3. Brief facts of these appeals are that the respondent/plaintiff filed suit for recovery of Rs. 3,35,00,000/- on the basis of dishonoured cheque dated 02.06.2017 under Order XXXVII Rules 1 & 2 CPC against the appellant/defendant contending therein that both the parties are close relatives and they entered into joint business in the year 2010 for setting up Housing Colonies in District Faisalabad. In the year 2017 they renditioned the accounts of business. A sum of Rs. 4,53,00,000/- was accrued in favour of the plaintiff as profit, out of which Rs. 97,00,000/- was paid whereas a Cheque No. 11562226 dated 02.06.2017 of Silk Bank Sargodha Branch regarding the remaining amount of Rs. 3,35,00,000/- was issued in favour of the appellant. On presentation of the said cheque the same was dishonoured.
Appellant/defendant filed petition for leave to appear and defend the suit in which the learned counsel of the respondent made his conceding statement on 02.10.2018 .that the plaintiff has no objection for acceptance of leave to defend subject to submission of surety bonds equivalent to suit amount. The learned Addl. District Judge, Burewala on the basis of above statement granted leave to appear and defend the suit on 08.10.2018 subject to furnishing of surety bonds equivalent to the disputed amount of Rs. 97,00,000/- with one surety in the like amount to the satisfaction of the Court with further stipulation that in case the suit is decreed in favour of the plaintiff, both defendant/appellant and the surety would be bound to pay the decretal amount. Surety bonds be deposited within 10 days. The appellant filed application for extension of time of submission of the surety which was dismissed and on the same day, suit of the respondent was decreed vide order & decree dated 18.10.2018. Hence, these appeals.
4. I have heard the learned counsels for the parties at length and gone through the record with their able assistance.

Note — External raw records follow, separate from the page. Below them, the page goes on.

Computed properties of FeAu5 (C2/m)

This crystal was built from NiAu5 (C2/m) by replacing Ni by Cu, then replacing Cu by Fe.

VASP relaxed the cell in r2SCAN, with PBE PAW potentials (Fe, Au), a 500 eV cutoff, Gaussian smearing of 0.1 eV. A copy was also relaxed with PBEsol (VASP) and the machine-learned potential PET-OMat-S.

Computing times, on virtual CPUs of a shared Intel Xeon server
Method | k-points | One run
r2SCAN (VASP) | 14×14×5 | not given
r2SCAN (GPAW) | 14×14×5 | 33 min on 8 CPUs
PBEsol (VASP) | 14×14×5 | not given
r2SCAN-L (VASP) | 14×14×5 | not given
PET-OMat-S | n/a | under 1 s on 1 CPU
PBEsol+DMFT (w2dynamics) | 12×12×12 | not given
One run is the wall time to compute the 6-atom cell from scratch, at fixed geometry with those k-points, plus any analysis of its bands, orbitals and charges, which differs between methods. DMFT's k-points and times are for primitive cells, which can have fewer atoms, and one run covers its bands and all the iterations of its loop.

The density of states is a broadened average over interpolated bands, and can be 20% or more from the value at the Fermi level itself. Bulk FeAu5 was computed with parallel spins. At its relaxed geometry under PBEsol, one antiparallel start ends about 140 meV per magnetic atom higher, and no other order was tried.

{"space_group": "C2/m (No. 12)", "abc_angstrom": [9.577, 2.907, 7.948], "angles": [90, 113.74, 90], "sites": [["Fe", "2a", 0, 0, 0], ["Au", "2c", 0, 0, 0.5], ["Au", "4i", 0.667, 0, 0.3198], ["Au", "4i", 0.3427, 0, 0.1582]]}

Formation energy (eV/atom): r2SCAN gives 0.051, PBEsol gives 0.081, PET-OMat-S gives 0.063
Spin moment per atom (μB): r2SCAN gives 0.55, PBEsol gives 0.51
Volume per atom (Å³): r2SCAN gives 16.88, PBEsol gives 16.23, PET-OMat-S gives 17.15
Bulk modulus (GPa): PET-OMat-S gives 133
Density of states at E_F (states/eV per atom): r2SCAN gives 0.46, PBEsol gives 0.59

It has no band gap in r2SCAN, and the states at the Fermi level are mainly Fe d and Au d. The force field EAM disagrees on the bulk modulus, giving 173 GPa. Dynamical mean-field theory (PBEsol+DMFT in w2dynamics; U = 6.6 eV and J = 0.82 eV on Fe d) describes the paramagnet at 600 K. Such results depend on U and J. The paramagnet is a metal whose carriers scatter strongly off the large moments of Fe, so no mass enhancement is given. It has unscreened d moments of up to 2.8 μB.

At 0 K, PET-OMat-S finds it unstable, with imaginary vibration in a supercell of 48 atoms (down to 27i cm⁻¹). In r2SCAN it is unstable against its elements.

Computed properties of InAl2As2P (Pm)

InAl2As2P was modelled from GaAl2As2Sb (Pm; itself made from AlAs by substitution) by replacing Ga by In, then replacing Sb by P.

Our DFT code relaxed the cell in r2SCAN, with our DFT code's soft PAW datasets, plane waves to 500 eV, Gaussian smearing of 0.02 eV. That geometry also served for the hybrid HSE06 (VASP). A copy was also relaxed with PBEsol (our DFT code).

Computing times, on virtual CPUs of a shared AMD EPYC server
Method | k-points | One run
r2SCAN (our DFT code) | 3×6×2 | 56 s on 1 CPU
PBEsol (our DFT code) | 3×6×2 | 32 s on 1 CPU
rSCAN (VASP) | 3×6×2 | not given
r2SCAN0 (VASP) | 2×3×1 | not given
HSE06 (VASP) | 2×3×1 | not given
One run is the wall time to compute the 12-atom cell from scratch, at fixed geometry with those k-points, plus any analysis of its bands, orbitals and charges, which differs between methods.

The formation energy's elemental references include orthorhombic P.

The crystal is monoclinic (Pm). Its primitive cell in POSCAR format:
InAl2As2P
1.0
7.0384 0 -0.0077
0 4.0705 0
-0.011 0 9.9486
Al In As P
4 2 4 2
Direct
0.3376 0 0.3291
0.508 0.5 0.0021
0.6714 0 0.6676
0.8276 0.5 0.3323
0.9914 0 0.0044
0.1644 0.5 0.665
0.166 0.5 0.4005
0.3481 0 0.0825
0.5164 0.5 0.7545
0.6666 0 0.419
0.9855 0 0.7486
0.8169 0.5 0.0946

Property | r2SCAN | HSE06 | PBEsol
Band gap (eV) | 1.85 | 2.21 | 1.40
Formation energy (eV/atom) | −0.561 | n/a | −0.376
Volume per atom (Å³) | 23.75 | n/a | 23.61
Mean static permittivity | n/a | n/a | 12.4
Bulk modulus (GPa) | n/a | n/a | 71

In r2SCAN the gap is nearly direct; the valence edge is mainly As p and P p; the conduction edge is mainly Al p and In p. r2SCAN0 typically makes a semiconductor's gap 0.7 eV too wide. The hybrid r2SCAN0 in the program VASP disagrees on the band gap, giving 3.08 eV.

At 0 K, r2SCAN finds no imaginary vibration at the zone centre.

5. Issuance of cheque as well as partnership of business is admitted between the parties. On 02.10.2018, the learned counsel for the respondent/plaintiff made statement that the plaintiff has no objection if the leave to defend of the appellant is allowed subject to submission of surety bonds equivalent to the disputed amount. On 08.10.2018, the learned trial Court allowed the petition for leave to defend the suit subject to furnishing surety bonds equivalent to the disputed amount of Rs. 97,00,000/-within ten days but the appellant did not comply with order rather filed application u/S. 148 CPC for extension of time without any good cause. The said application was dismissed by the learned trial Court vide order dated 18.10.2018 directing the appellant to submit surety bonds in terms of order dated 08.10.2018 but he did not comply with the above said order of the Court whereas the learned trial Court at 3:30 pm decreed the suit of the respondent while exercising his power under Rule 2(2) of Order XXXVII, CPC and decreed the suit.

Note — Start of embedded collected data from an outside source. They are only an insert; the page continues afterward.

Computed properties of Fe4PdPt4 (I4/mmm)

Fe4PdPt4 was derived from Fe4Pd5 (I4/mmm) by replacing 80% of the Pd by Pt in an ordered pattern.

Method
r2SCAN: meta-GGA DFT, gave the structure
HSE06: hybrid DFT, at the r2SCAN geometry
PBEsol: plane-wave DFT, relaxed for itself

Computing times, on virtual CPUs of a shared AMD EPYC server
Method | k-points | One run
r2SCAN | 10×10×10 | 1.9 min on 2 CPUs
PBEsol | 10×10×10 | 72 s on 2 CPUs
HSE06 | 10×10×10 | 1.8 min on 16 CPUs
HISS | 10×10×10 | 2.3 min on 16 CPUs
PBEsol+DMFT (w2dynamics) | 10×10×10 | not given
One run is the wall time to compute the 9-atom cell from scratch, at fixed geometry with those k-points, plus any analysis of its bands, orbitals and charges, which differs between methods. DMFT's k-points and times are for primitive cells, which can have fewer atoms, and one run covers its bands and all the iterations of its loop.

r2SCAN tends to overstate a metal's moments. HSE06 tends to make a metal's bands too wide and its moments too large, so a GGA is often nearer to measurement. The density of states is a broadened average over interpolated bands, and can be 20% or more from the value at the Fermi level itself. Bulk Fe4PdPt4 was computed with parallel spins. At its relaxed geometry under PBEsol, the lower of two antiparallel starts ends within 15 meV per magnetic atom, so the true order is left open. A review of the runs doubts the formation energy from r2SCAN, as the cell's symmetry or starting geometry may have kept it from a lower structure.

Structure
The crystal is tetragonal (I4/mmm). Its primitive cell in POSCAR format:
Fe4PdPt4
1.0
-4.0042 4.0042 1.9874
4.0042 -4.0042 1.9874
4.0042 4.0042 -1.9874
Fe Pd Pt
4 1 4
Direct
0 0.3348 0.3348
0 0.6652 0.6652
0.3348 0 0.3348
0.6652 0 0.6652
0 0 0
0.3297 0.3297 0.6593
0.6703 0.6703 0.3407
0.3297 0.6703 0
0.6703 0.3297 0

Stability
At 0 K, the machine-learned potential MACE-MPA-0 finds no imaginary vibration in a supercell of 72 atoms. Its r2SCAN energy of mixing from Fe4Pd5 and Fe4Pt5 in the I4/mmm structure is −3 meV/atom.

Properties
Method | Formation energy (eV/atom) | Spin moment per atom (μB) | Volume per atom (Å³) | Density of states within 0.4 eV of E_F (states/eV per atom)
r2SCAN | −0.223 | 1.66 | 14.16 | 0.78
HSE06 | n/a | 1.77 | n/a | 0.31
PBEsol | −0.112 | 1.43 | 13.59 | 1.01

It has no band gap in r2SCAN, and the states at the Fermi level are mainly Fe d and Pt d. It has none in HSE06 or HISS either. Dynamical mean-field theory (PBEsol+DMFT in w2dynamics; U = 6.6 eV and J = 0.82 eV on Fe d; U = 5.1 eV and J = 0.7 eV on Pd d) describes the paramagnet at 600 K. Such results depend on U and J. The paramagnet is a bad metal, in which d electrons of Fe scatter too strongly to form quasiparticles, so it has no mass enhancement. It has unscreened d moments of up to 2.7 μB.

Cubic LiIn2Ge from first principles

LiIn2Ge was built from LiPd2Ge (Fm-3m) by replacing Pd by In.

How was it computed?
Our DFT code relaxed the cell in r2SCAN, with our DFT code's soft PAW datasets, plane waves to 500 eV, Gaussian smearing of 0.1 eV. A copy was also relaxed with PBEsol (our DFT code) and the machine-learned potential PET-MAD-S 1.6.

Computing times, on virtual CPUs of a shared Intel Xeon (Granite Rapids) server
Method | k-points | One run
r2SCAN (our DFT code) | 11×11×11 | 27 s on 1 CPU
r2SCAN (VASP) | 11×11×11 | not given
PBEsol (our DFT code) | 11×11×11 | 15 s on 1 CPU
SCAN (GPAW) | 11×11×11 | not given
PET-MAD-S 1.6 | n/a | under 1 s on 1 CPU
One run is the wall time to compute the 4-atom cell from scratch, at fixed geometry with those k-points, plus any analysis of its bands, orbitals and charges, which differs between methods.

A machine-learned potential finds that this structure, once disturbed, distorts and gains at least 27 meV per atom. The density of states is a broadened average over interpolated bands, and can be 20% or more from the value at the Fermi level itself. The Fermi velocity is from interpolated bands, which at times puts it 10 to 20% too low.

Where are the atoms?
The crystal is cubic (Fm-3m). Its primitive cell in fractional coordinates:
a, b, c = 4.988, 4.988, 4.988 Å; α, β, γ = 60°, 60°, 60°
Li 0.5 0.5 0.5
Ge 0 0 0
In 0.25 0.25 0.25
In 0.75 0.75 0.75

What is known of its stability?
At 0 K, PBEsol finds it unstable against strain.

What does the calculation predict?
Property | r2SCAN | PBEsol | PET-MAD-S 1.6
Formation energy (eV/atom) | 0.011 | −0.044 | −0.002
Volume per atom (Å³) | 21.94 | 21.39 | 21.80
Density of states at E_F (states/eV per atom) | 0.51 | 0.53 | n/a
Highest phonon at Γ (cm⁻¹) | n/a | 215 | 212
Mean Fermi velocity (10⁵ m/s) | 6.8 | 6.5 | n/a

It has no band gap in r2SCAN.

TiRh2Au6 (Immm)

TiRh2Au6 was modelled from TiRh8 (I4/mmm) by replacing 75% of the Rh by Au in an ordered pattern.

Structure relaxed by r2SCAN in the program VASP. Relaxed separately: PBEsol (Quantum ESPRESSO) and the machine-learned potential PET-OMat-S.

Computing times, on virtual CPUs of a shared Intel Xeon server
Method | k-points | One run
r2SCAN (VASP) | 9×9×9 | not given
r2SCAN (GPAW) | 9×9×9 | 11 min on 8 CPUs
PBEsol (Quantum ESPRESSO) | 9×9×9 | not given
PET-OMat-S | n/a | under 1 s on 1 CPU
One run is the wall time to compute the 9-atom cell from scratch, at fixed geometry with those k-points, plus any analysis of its bands, orbitals and charges, which differs between methods.

The density of states is a broadened average over interpolated bands, and can be 20% or more from the value at the Fermi level itself.

{"space_group": "Immm (No. 71)", "abc_angstrom": [4.148, 8.344, 8.563], "angles": [90, 90, 90], "sites": [["Ti", "2a", 0, 0, 0], ["Au", "8l", 0, 0.3361, 0.3341], ["Rh", "4g", 0, 0.3067, 0], ["Au", "4i", 0, 0, 0.3389]]}

At 0 K, PET-OMat-S finds no imaginary vibration in a supercell of 72 atoms.

Formation energy (eV/atom): r2SCAN gives −0.145, PBEsol gives −0.144, PET-OMat-S gives −0.135
Volume per atom (Å³): r2SCAN gives 16.47, PBEsol gives 15.93, PET-OMat-S gives 16.72
Bulk modulus (GPa): PET-OMat-S gives 149
Density of states within 0.4 eV of E_F (states/eV per atom): r2SCAN gives 0.49, PBEsol gives 0.55

It has no band gap in r2SCAN, and the states at the Fermi level are mainly Rh d and Au d.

Na2InCl3 (P-3m1)

This crystal was modelled from Ag2AuCl3 (P-3m1; itself made from AgCl by substitution) by replacing Ag by Na, then replacing Au by In.

How was it computed?
The geometry is from PBEsol (GPAW, 550 eV cutoff) under symmetry constraints. Single-point runs followed with the hybrid HSE06@PBE (GPAW). Values from the machine-learned potential PET-OMAD-S follow a separate relaxation.

Computing times, on virtual CPUs of a shared server
Method | k-points | One run
PBEsol (GPAW) | 10×10×4 | 2.8 min on 2 CPUs
HSE06@PBE (GPAW) | 6×6×2 | 3.2 min on 2 CPUs
PET-OMAD-S | n/a | under 1 s on 1 CPU
One run is the wall time to compute the 6-atom cell from scratch, at fixed geometry with those k-points, plus any analysis of its bands, orbitals and charges, which differs between methods.

Where are the atoms?
data_Na2InCl3
_symmetry_space_group_name_H-M 'P-3m1'
_symmetry_Int_Tables_number 164
_cell_length_a 4.02
_cell_length_b 4.02
_cell_length_c 10.496
_cell_angle_alpha 90
_cell_angle_beta 90
_cell_angle_gamma 120
loop_
_atom_site_label
_atom_site_fract_x
_atom_site_fract_y
_atom_site_fract_z
Cl1 0.3333 0.6667 0.1986
Cl2 0 0 0.5
Na1 0.6667 0.3333 0.3483
In1 0 0 0

Na has 6 Cl at 2.80 to 2.82 Å; In has 6 Cl at 3.12 Å.

What does the calculation predict?
Band gap (eV): PBEsol gives 2.62, HSE06@PBE gives 3.39
Formation energy (eV/atom): PBEsol gives −1.477, PET-OMAD-S gives −1.461
Volume per atom (Å³): PBEsol gives 24.49, PET-OMAD-S gives 24.74
Bulk modulus (GPa): PET-OMAD-S gives 24
Harmonic-mean electron mass (m_e): PBEsol gives 0.790

In PBEsol the gap is indirect; the valence edge is mainly In s and Cl p; the conduction edge is mainly In p and Cl p.

What is known of its stability?
At 0 K, PET-OMAD-S finds no imaginary vibration in a supercell of 24 atoms.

6. Even otherwise, this Court vide order dated 31.05.2019 passed restraining order on application (CM No. 01-C of 2018) for the grant of interim relief;
"Subject to deposit, of 1/3rd of decretal amount and submission of 3rd party surety equivalent to remaining decretal, amount within two months from today with the Deputy Registrar (Judicial) of this Court and notice for the given date, the operation of impugned decree is suspended in the meanwhile. If ad-interim injunction is not extended on any future date, the same shall stand vacated."

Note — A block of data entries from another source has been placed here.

Crystal record: ScAgGa (P-62m)

The starting structure is a calculated one from the Alexandria database (agm002314568).

Method
We optimised the atoms and lattice with plane-wave r2SCAN in our DFT code, keeping the symmetry. We then ran the hybrid HSE06 (our DFT code) on the result. For comparison we relaxed it with PBEsol (our DFT code) and the machine-learned potential MACE-MPA-0.

Computing times, on virtual CPUs of a shared AMD EPYC server
Method | k-points | One run
r2SCAN (our DFT code) | 5×5×9 | 50 s on 1 CPU
r2SCAN (VASP) | 5×5×9 | not given
PBEsol (our DFT code) | 5×5×9 | 35 s on 1 CPU
r2SCAN+D3(BJ) (our DFT code) | 5×5×9 | 25 s on 1 CPU
mBEEF (VASP) | 5×5×9 | not given
HSE06 (our DFT code) | 5×5×9 | 60 s on 6 CPUs
MACE-MPA-0 | n/a | under 1 s on 1 CPU
One run is the wall time to compute the 9-atom cell from scratch, at fixed geometry with those k-points, plus any analysis of its bands, orbitals and charges, which differs between methods.

HSE06 tends to make a metal's bands too wide and its moments too large, so a GGA is often nearer to measurement. The density of states is a broadened average over interpolated bands, and can be 20% or more from the value at the Fermi level itself.

Structure
The crystal is hexagonal (P-62m). Its primitive cell in extended XYZ format, in Å:
9
Lattice="3.7274 -6.456 0 3.7274 6.456 0 0 0 3.4243" pbc="T T T"
Sc 1.441 -2.496 0
Sc 4.573 0 0
Sc 1.441 2.496 0
Ga 2.684 -4.648 1.712
Ga 2.088 0 1.712
Ga 2.684 4.648 1.712
Ag 0 0 0
Ag 3.727 2.152 1.712
Ag 3.727 -2.152 1.712

Stability
At 0 K, PBEsol finds no imaginary vibration at the zone centre.

Properties
Formation energy (eV/atom): r2SCAN gives −0.432, PBEsol gives −0.459, MACE-MPA-0 gives −0.412
Volume per atom (Å³): r2SCAN gives 18.31, PBEsol gives 17.85, MACE-MPA-0 gives 18.62
Bulk modulus (GPa): PBEsol gives 98, MACE-MPA-0 gives 79
Density of states at E_F (states/eV per atom): r2SCAN gives 0.38, HSE06 gives 0.24, PBEsol gives 0.47
Highest phonon at Γ (cm⁻¹): PBEsol gives 227, MACE-MPA-0 gives 197

It has no band gap in r2SCAN, and the states at the Fermi level are mainly Sc d. It has none in HSE06 either.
Computed properties of Y2Sc4In2PN (I4/mmm)

Y2Sc4In2PN was built from YSc2InN (P4/mmm) by replacing 50% of the N by P in an ordered pattern.

Method
We optimised the atoms and lattice with plane-wave r2SCAN in our DFT code, keeping the symmetry. For comparison we relaxed it with the hybrid HSE06 (our DFT code), PBEsol (our DFT code) and the machine-learned potential SevenNet-l3i5.

Computing times, on virtual CPUs of a shared AMD EPYC server
Method | k-points | One run
r2SCAN (our DFT code) | 6×6×6 | 55 s on 1 CPU
r2SCAN (VASP) | 6×6×6 | not given
PBEsol (our DFT code) | 6×6×6 | 30 s on 1 CPU
MS-B86bl (VASP) | 6×6×6 | not given
r2SCAN+D3(BJ)-ATM (our DFT code) | 6×6×6 | 30 s on 1 CPU
HSE06 (our DFT code) | 6×6×6 | 40 s on 8 CPUs
HISS (our DFT code) | 6×6×6 | 42 s on 8 CPUs
SevenNet-l3i5 | n/a | under 1 s on 1 CPU
One run is the wall time to compute the 10-atom cell from scratch, at fixed geometry with those k-points, plus any analysis of its bands, orbitals and charges, which differs between methods.

The formation energy's elemental references include orthorhombic P. HSE06 tends to make a metal's bands too wide and its moments too large, so a GGA is often nearer to measurement. The density of states is a broadened average over interpolated bands, and can be 20% or more from the value at the Fermi level itself.

Structure
Tetragonal, I4/mmm (No. 139), with a = 6.649 Å, c = 9.965 Å
P 2a (0, 0, 0)
N 2b (0, 0, 1/2)
Sc 8h (0.265, 0.265, 0)
Y 4e (0, 0, 0.262)
In 4d (0, 1/2, 1/4)

Properties
Formation energy (eV/atom): r2SCAN gives −1.064, HSE06 gives −1.029, PBEsol gives −0.982, SevenNet-l3i5 gives −0.951
Volume per atom (Å³): r2SCAN gives 22.03, HSE06 gives 21.91, PBEsol gives 21.39, SevenNet-l3i5 gives 21.99
Bulk modulus (GPa): HSE06 gives 86, PBEsol gives 87
Density of states within 0.4 eV of E_F (states/eV per atom): r2SCAN gives 0.50, HSE06 gives 0.43, PBEsol gives 0.50
Shear modulus (GPa): HSE06 gives 60, PBEsol gives 58
Debye temperature from elasticity (K): HSE06 gives 415, PBEsol gives 407

It has no band gap in r2SCAN, and the states at the Fermi level are mainly Sc d and Y d. It has none in HSE06 or HISS either.

Stability
At 0 K, r2SCAN finds no imaginary vibration at the zone centre, though SevenNet-l3i5 finds it unstable, with imaginary vibration at the zone centre (down to 72i cm⁻¹).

Crystal record: Sr3Ru2S7 (I4/mmm)

Sr3Ru2S7 was derived from Sr3Ru2O7 (I4/mmm) by replacing O by S.

How was it computed?
The geometry is from r2SCAN (VASP, 520 eV cutoff) under symmetry constraints. Values from PBEsol (VASP) and the machine-learned potential MACE-MPA-0 follow a separate relaxation.

Computing times, on virtual CPUs of a shared Intel Xeon server
Method | k-points | One run
r2SCAN (VASP) | 7×7×7 | 2.9 min on 6 CPUs
PBEsol (VASP) | 7×7×7 | 2 min on 4 CPUs
MACE-MPA-0 | n/a | under 1 s on 1 CPU
One run is the wall time to compute the 12-atom cell from scratch, at fixed geometry with those k-points, plus any analysis of its bands, orbitals and charges, which differs between methods.

A machine-learned potential finds that this structure, once disturbed, distorts and gains at least 135 meV per atom. The formation energy's elemental references include the S8 molecule. The density of states is a broadened average over interpolated bands, and can be 20% or more from the value at the Fermi level itself.

Where are the atoms?
data_Sr3Ru2S7
_symmetry_space_group_name_H-M 'I4/mmm'
_symmetry_Int_Tables_number 139
_cell_length_a 4.481
_cell_length_b 4.481
_cell_length_c 25.803
_cell_angle_alpha 90
_cell_angle_beta 90
_cell_angle_gamma 90
loop_
_atom_site_label
_atom_site_fract_x
_atom_site_fract_y
_atom_site_fract_z
S1 0 0 0.5
S2 0 0 0.2974
S3 0 0.5 0.0908
Sr1 0 0 0
Sr2 0 0 0.1807
Ru1 0 0 0.3869

What is known of its stability?
At 0 K, MACE-MPA-0 finds it unstable, with imaginary vibration in a supercell of 48 atoms (down to 114i cm⁻¹).

What does the calculation predict?
Formation energy (eV/atom): r2SCAN gives −1.172, PBEsol gives −1.048, MACE-MPA-0 gives −1.006
Volume per atom (Å³): r2SCAN gives 21.59, PBEsol gives 20.66, MACE-MPA-0 gives 21.73
Bulk modulus (GPa): MACE-MPA-0 gives 65
Density of states within 0.4 eV of E_F (states/eV per atom): r2SCAN gives 0.83, PBEsol gives 0.80

It has no band gap in r2SCAN, and the states at the Fermi level are mainly Ru d and S p.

Even, the said order of this Court was also not complied with by the appellant and he filed an application (C.M. No. 2883-C/2019) on 24.10.2019 for modification of order dated 31.05.2019 and this Court vide order dated 26.11.2019 modified the order dated 31.05.20i9 in the terms that the appellant will submit bank guarantee equivalent to 1/3rd of the decretal amount and furnish third party surety bond equivalent to the remaining decretal amount supported by property in any district of the province within thirty days with the Deputy Registrar (Judicial) of this Court but as per record the said order was also not complied with by the appellant whereafter he filed application (CM.No. 58-C of 2020) for extension of time on 16.01.2020 for compliance of order dated 26.11.2019. Since acceptance of the PLA sufficient time was given by the learned trial Court as well as this Court to the appellant for furnishing of the surety bonds but it transpires from the record that the appellant neither made any bona fide effort to comply with the orders of the Court and nor fulfilled the conditions imposed by the Courts as such the conditional order to extent of leave to appear and defend the suit would automatically cease to have any effect. Reliance is placed on the case titled as Abdullah vs. Shaukat (2001 SCMR 60). Relevant portion is reproduced as under:
"5. The appellant had all the time in the world to comply with the direction, dated 18.1.1992 and that too by submitting a personal surety bond in the sum of Rs. 22,400 between 18.01.1992 and 9.2.1992. He did not do so and his failure was rightly considered by the learned District Judge and the learned Judge in the Lahore High Court, Multan Bench as tantamount to admission of the claim of the other side."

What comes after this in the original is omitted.